The Greatest Trick The NFL Ever Pulled Is Convincing The World It Holds Trademark Rights That Don't Exist
from the in-the-details dept
It’s nearly my birthday again, which of course can mean only one thing: we have to write up a post trying to explain to people that the NFL is completely full of shit in what it thinks its trademark on “Super Bowl” allows it to restrict. This has been something of an annual series for us, since the NFL really enjoys pulling out legal threats to bully businesses and churches over using factual phrases that do not in any way represent actual trademark infringement. The NFL certainly can restrict who claims to endorse the Super Bowl, or who can vaguely indicate some affiliation with the NFL or an NFL team, but the league instead likes to pretend that nobody can factually state that there is a thing called a Super Bowl and that it occurs at this time of year.
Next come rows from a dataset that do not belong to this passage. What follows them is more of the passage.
According to PBEsol, SrCa2O3 (space group P-3m1) has a Debye characteristic temperature from elastic data of 561.6 K.
At the PBEsol level, MgIrZn2 (space group I4/mmm) shows a Debye characteristic temperature from elastic data of 321.4 K.
At the PBEsol level, Mg8Rh2Au (space group C2/m) shows a Debye characteristic temperature from elastic data of 298.6 K.
At the PET-MAD-S 1.6 (machine-learned potential) level, Ga2BAs2Sb (space group Imm2) shows a Debye characteristic temperature from elastic data of 377.5 K.
According to HSE06, B5P2AsBi2 (space group P1) has a Debye characteristic temperature from elastic data of 553.5 K.
At the PBEsol level, Ta5NbW6 (space group Immm) shows a Debye characteristic temperature from elastic data of 278.8 K.
At the vdW-DF3-opt2 level, Ag3Al2GaS6 (space group P31m) shows a Debye characteristic temperature from elastic data of 313.3 K.
At the PBEsol level, Ba3SrSi8 (space group P-3m1) shows a Debye characteristic temperature from elastic data of 351.6 K and a maximum zone-centre vibrational frequency of the computational cell of 409.5 cm^-1.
r²SCAN run on Mg2MoO5 (C2/m) finished: volume = 14 Å³ per atom
r²SCAN run on V6Si5 (Ibam) finished: volume = 13 Å³ per atom [expt.: volume 13.22 Å³/atom (diffraction)]
r²SCAN run on Pt7Sn (Fm-3m) finished: volume = 16 Å³ per atom
r²SCAN run on Ni5ZrO4(BO3)2 (Pnma) finished: volume = 10 Å³ per atom
r2SCAN+rVV10 run on Sr2Mg12Pd7 (P-6) finished: volume = 20 Å³ per atom
r2SCAN+rVV10 run on Zr8N5 (P-4m2) finished: volume = 15 Å³ per atom
r²SCAN run on Ruddlesden-Popper Sr2CoO4 finished: volume = 13 Å³ per atom
HSE06+D3 run on Ag2HgSnTe4 (I-42m) finished: volume = 32 Å³ per atom
r2SCAN+rVV10 run on Li6Ba2Mg (C2/m) finished: volume = 31 Å³ per atom
r²SCAN run on Ca2Rh12Sb7 (P-6) finished: volume = 18 Å³ per atom
r²SCAN run on cristobalite-type boron arsenate finished: volume = 11 Å³ per atom [expt.: volume 11.26 Å³/atom (diffraction)]
r2SCAN+U run on Pb2Ti3O8 (C2/m) finished: volume = 14 Å³ per atom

formula & space group & method & formation energy from the elements [eV atom⁻¹] \\
\hline
VSn₂ & P6₄22 & MACE-MPA-0 (machine-learned potential) & 0.20 \\
Y2CoPt & P4/mmm & DFT-LDA & -0.67 \\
Simulation summary

compound; space group; case; lab value; theory; remark; result
In₄PAs₃; I-42m, tetragonal; -; -; PBE; -; E_f -0.2 eV/atom
B-tantalum(V) oxide; -; biaxially strained by +2.4% in the (001) plane, cell otherwise fixed; unstrained Ta2O5 (Amm2): band gap 4.0 eV (powder, diffuse reflectance); HSE06@PBE; -; calculated minimum vertical band gap 4.958 eV
BiFeS₃; R3m, rhombohedral; P = 8 GPa; -; r2SCAN; doubtful; magnetic moment 0.5 μ_B/atom
Ga₃Al₃As₂PSb₃; P31c, trigonal; -; -; PET-OMat-S+D3(BJ) (machine-learned potential); -; E_f -0.2 eV/atom
ScZrMnCo; P4mm, tetragonal; -; -; PET-OMat-S (machine-learned potential); -; compression modulus 99 GPa
Sn3Si5; R3m; +2% biaxial strain in the (0001) plane, other dimensions held; -; LDA; doubtful; electronic density of states near the Fermi level (within about 0.2 eV) 0.030 states/eV per atom
Cd₂STe; R3m, rhombohedral; P = 1.5 GPa; -; PBEsol; -; calculated band-gap energy 0.0 eV
hafnium nitride iodide (HfNI); -; nanosheet, isotropic in-plane strain of +1%; -; PBEsol; -; valence band maximum below the vacuum level 5.1 eV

DFT results

crystal; space group; method; bulk modulus B [GPa]
tetragonal CoS; P42/mnm, #136; r²SCAN; 51
orthorhombic Bi2FeO5; Pmc21, #26; r2SCAN+U; 67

Computed values

Task: estimate the DFT (r2SCAN) result for C1 Sc5 in #166 (remark: metallic, and in good metals electrons carry most of the heat).
Answer: bulk modulus divided by modulus of rigidity 1.80, longitudinal sound velocity 6.24 km s⁻¹, shear-wave speed c$_s$ 3.52 km s⁻¹, mean sound velocity v$_m$ 3.92 km s⁻¹, Debye temperature 418 K and lower limit of lattice thermal conductivity 0.95 W/mK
DFT results

| Crystal | Space group | Case | Method | Remark | Substitution energy [eV] |
|---|---|---|---|---|---|
| RuB2 | Pmmn | Li substituting for Ru, 1 in 8 | PBEsol | - | 2.32 |
| Mg9In2Al | P4/mmm, tetragonal | calcium dopant on a magnesium site (Ca_Mg) (site 1 of 4), 1 in 36 | PBEsol | - | -0.12 |
| Fr2YInI6 | Fm-3m, cubic | bromine dopant on an iodine site (Br_I), 1 in 24 | PBEsol | - | -0.47 |
| MgLa2GeO6 | R-3, rhombohedral | tin dopant on a magnesium site (Sn_Mg), 1 in 4 | mBEEF | doubtful: it includes the strain energy of another functional's geometry | 6.63 |
| In3AlAsSb3 | P3m1, trigonal | tin dopant on an aluminum site (Sn_Al), 1 in 4 | LDA | doubtful: it includes the strain energy of another functional's geometry | 0.61 |
| zinc-blende mercury selenide | - | phosphorus dopant on a mercury site (P_Hg), 1 in 16 | PBEsol | - | 2.18 |
| KIBr6 | C2/m, monoclinic | cesium dopant on a potassium site (Cs_K), 1 in 4 | HSE06 | - | -0.24 |
| Si6C5Ge | C222, orthorhombic | phosphorus dopant on a carbon site (P_C) (site 3 of 3), 1 in 20 | r²SCAN | - | 0.84 |
| ScAg2GaS4 | I-4, tetragonal | lead dopant on a gallium site (Pb_Ga), 1 in 5 | r²SCAN | - | 1.85 |
| NbSi | P213, cubic | tantalum dopant on a niobium site (Ta_Nb), 1 in 16 | PET-OMat-S (machine-learned potential) | - | 0.09 |
| GaAlS3 | R32 | Se substituting for S (site 1 of 2), 1 in 24 | PBEsol | - | 0.50 |
| orthorhombic calcium stannate | - | tantalum dopant on a tin site (Ta_Sn), 1 in 8 | LDA | doubtful: it includes the strain energy of another functional's geometry | -4.09 |
| LaZnIn | P63mc, hexagonal | cadmium dopant on a zinc site (Cd_Zn), 1 in 8 | SevenNet-l3i5 (machine-learned potential) | - | 0.01 |
| Li2O | Fm-3m | Zr substituting for Li, 1 in 32 | LDA | doubtful: it includes the strain energy of another functional's geometry | 6.23 |
| Nb4ZnAlC2 | P-6m2, hexagonal | phosphorus dopant on a carbon site (P_C), 1 in 8 | r²SCAN | - | 1.50 |
| Hf3Zr2C3N2 | Cm | S substituting for C (site 1 of 3), 1 in 9 | PET-OMat-S (machine-learned potential) | - | 0.16 |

The output of this game of make believe is the world being a dumber, more cynical place. Businesses everywhere use euphemisms for the Super Bowl, such as “the big game.” Everyone knows what the euphemism means, yet the NFL usually lets this kind of thing slide. This myth about what is and is not infringement has in part been perpetuated by non-Techdirt media outlets that parrot the NFL’s claims, or at least warn everyone that the NFL is litigious. Which… thanks.
Most recently, this type of parroting comes in the form of articles such as this one, unhelpfully titled “Fear The Shield.” To be fair to that post, the whole thing is fairly full of comments from exasperated business owners being confused as to how the NFL can trademark facts when it cannot.
Eithnee Carline is the co-owner of DJ’s Wings in Falmouth and Hyannis. The Hyannis restaurant has been in business for 30 years, she said. She recalled back when some newspaper accounts referred to the establishment as “Super Bowl Headquarters.” Ms. Carline said she is aware that no such verbiage can be used in the business’s advertising for this weekend.
“We use ‘The Big Game.’ Can’t even use Patriots, our favorite football team! Isn’t it crazy?” she said.
The sandwich board in front of the American Legion Post on Shore Road in Gray Gables announces a “SUPERBOWL PARTY.” Similarly, the marquee in front of Dino’s Sports Bar on Route 151 in Mashpee invites people to come watch “PATS-RAMS” this Sunday. Asked about the NFL’s trademark protection of the team names, owner Constantinos (Dino) Mitrokostas said that is why he phrased it the way he did, not using the full name of the Patriots.
“That’s why it says Rams Pats, that answers it all!” he said.
Indeed, except that this is all stupid. Venue owners somehow think that a sandwich board telling patrons to watch the Super Bowl at their establishment is infringement, but it very, very much is not. Business owners think that advertisements that make mention of the Super Bowl’s existence without implying endorsement are infringement, but that absolutely are not. And, yet, this has been the un-reality that the NFL has successfully willed into existence with its legal team, aided by paragraphs in media outlets such as this.
Sunday, February 3 is the Super Bowl. As every sports fan knows, the New England Patriots will take on the Los Angeles Rams in what has also come to be known as Super Sunday.
Fortunately, everything written above appears in a newspaper article, and not an advertisement for a business, such as a restaurant or a sports bar. Placing any one of those phrases—Super Bowl, Super Sunday, Patriots, Rams—in an ad of any kind could land the business owner in a heap of trouble with the National Football League. They are all NFL trademarks, and the league charges substantially for the right to use what has been registered for intellectual property protection.
That is the opening frame for the entire post at The Bourne Enterprise (um, the name, guys?), a local “paper” in Massachusetts. And it’s at best incomplete and at worst horribly misleading. Using those phrases in an advertisement would not land real legal trouble except under certain circumstances and in certain contexts. In trademark law, the linchpin is public confusion over to the source or affiliation of a good or service or brand. Without that confusion, there’s nothing to worry about, and there is nothing confusing about a bar saying that it would be an appropriate place to watch the Super Bowl.
But every year, this is how I spend the run up to my birthday. I’d like to think that this some day will not be the case, but it’s more likely that I can expect to be writing this post when I’m old and gray.